BSS
  28 Dec 2024, 09:56
Update : 28 Dec 2024, 15:51

Indian state funeral for former PM Manmohan Singh

Indian state funeral for former PM Manmohan Singh
    
NEW DELHI, Dec 28, 2024 (BSS/AFP) - India on Saturday accorded former premier 
Manmohan Singh, one of the architects of the country's economic 
liberalisation in the early 1990s, a state funeral with full military 
honours, complete with a gun salute.

Singh, who held office from 2004 to 2014, died at the age of 92 on Thursday, 
after which seven days of state mourning were declared.

The honours were led by President Draupadi Murmu with Prime Minister Narendra 
Modi in attendance, along with the country's top civilian and military 
officials. Bhutan's King Jigme Khesar Namgyel Wangchuck also attended the 
ceremony.

Opposition leader Rahul Gandhi, who called the former prime minister his 
mentor and guide, joined Singh's family as they prayed before his cremation.

Earlier, mourners gathered to pay their respects to Singh. His coffin, draped 
in garlands of flowers, was flanked by a guard of honour and carried to his 
Congress Party headquarters in New Delhi.

It was then taken through the capital to the cremation grounds, accompanied 
by guards of soldiers and accorded full state honours.

Modi called Singh one of India's "most distinguished leaders".

US President Joe Biden called Singh a "true statesman", saying that he 
"charted pathbreaking progress that will continue to strengthen our nations -
- and the world -- for generations to come".

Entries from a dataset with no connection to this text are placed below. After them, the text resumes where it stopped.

First-principles data

compound; space group; case; experiment; method; remark; result
CaCdBr4; No. 10; 2D form, 3 layers; -; HSE06@PBE; -; IP 8.1 eV
TaNbC; -; (11-20) slab, about 9 Å thick; -; DFT-r2SCAN; -; work function φ 3.4 eV
TiNiSi2; P4/mmm; neutral Ni vacancy, 32-atom cell; -; DFT-PBE; -; near-Fermi-level density of states (DOS, window half-width ≈ 0.4 eV) 0.493 states/eV per atom
indium mononitride (11-20) surface; -; 3.6 Å film; -; PBE+D3(BJ); doubtful: it includes the strain energy of another functional's geometry; surface energy σ 1.3 J m-2
Li3LaCSe; No. 156; -; -; HSE06@PBE; -; calculated direct gap E_g,dir 2.727 eV
Nb4TaC4N; Amm2; -; -; DFT (LDA); doubtful: it includes the strain energy of another functional's geometry; ΔH_mix relative to Nb4TaN5 (Amm2) and Nb4TaC5 (Amm2) -13.33 meV/atom
B2CSe; -; 2D form; -; PBE0@PBE; -; calculated VBM–CBM gap 2.0 eV
NbVO5; No. 9; point defect N(O) (site 5 of 5), 10% N; -; DFT-PBE; -; "calculated widest gap in the density of states around E_F 0.869 eV; calculated HOMO-LUMO gap 0.139 eV"
IrCo4; No. 12; -; -; DFT-PBE; -; V/N 12 Å³ per atom
SnC; Pnnm; (001) surface, 7.1 Å film; -; DFT-PBE; -; near-Fermi-level density of states (DOS, window half-width ≈ 0.2 eV) 0.273 states/eV per atom
titanium(IV) oxide; No. 152; -; TiO2 (P42/mnm): volume 10.41 Å³/atom (diffraction); Buckingham (force field); -; V/N 21 Å³ per atom
Mg4Sb2O (001) surface; No. 139; 21.6 Å film; -; DFT-PBEsol; -; "mean distance to the closest neighbouring atom 2.396 Å; geometric slab thickness excluding atomic radii 18.82 Å; smallest interatomic separation 2.157 Å"
ZrVSe4; No. 7; neutral vanadium self-interstitial, 24-atom cell; -; AM05; -; "near-Fermi-level density of states (DOS, window half-width ≈ 0.4 eV) 0.451 states/eV per atom; DOS spin polarization near E_F 71.94 %; M_tot per cell 8.835 Bohr magnetons; highest spin moment of any atom 2.133 Bohr magnetons"
ordered ZnS0.5Se0.5; No. 115; -; -; PBE+D3(BJ); -; "calculated widest gap in the density of states around E_F 1.689 eV; calculated HOMO-LUMO gap 1.689 eV"
In2AlGaSe2Te2; No. 6; -; -; PBE+D3(BJ); -; mean interlayer distance 8.362 Å
ordered MoS0.5Se1.5; No. 8; 2D form, 2 layers; -; PBE+D3(BJ); -; energy of cleavage 0.6 J m-2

The former prime minister was an understated technocrat who was hailed for 
overseeing an economic boom in his first term.

Singh's second stint ended with a series of major corruption scandals, 
slowing growth and high inflation.

Singh's unpopularity in his second term, and lacklustre leadership by Nehru-
Gandhi scion Rahul Gandhi, the current opposition leader in the lower house, 
led to Modi's first landslide victory in 2014.

- 'Service to the nation' -

Born in 1932 in the mud-house village of Gah in what is now Pakistan and was 
then British-ruled India, Singh studied economics to find a way to eradicate 
poverty in the vast nation.

He won scholarships to attend both Cambridge, where he obtained a first in 
economics, and Oxford, where he completed his doctorate.

Singh worked in a string of senior civil service posts, served as a central 
bank governor and also held various jobs with global agencies including the 
United Nations.

He was tapped in 1991 by then Congress prime minister P.V. Narasimha Rao to 
serve as finance minister and reel India back from the worst financial crisis 
in its modern history.

Though he had never held an elected post, he was declared the National 
Congress's candidate for the highest office in 2004.

In his first term, Singh steered the economy through a period of nine percent 
growth, lending India the international clout it had long sought.

He also sealed a landmark nuclear deal with the United States that he said 
would help India meet its growing energy needs.

President Murmu said Singh would "always be remembered for his service to the 
nation, his unblemished political life and his utmost humility".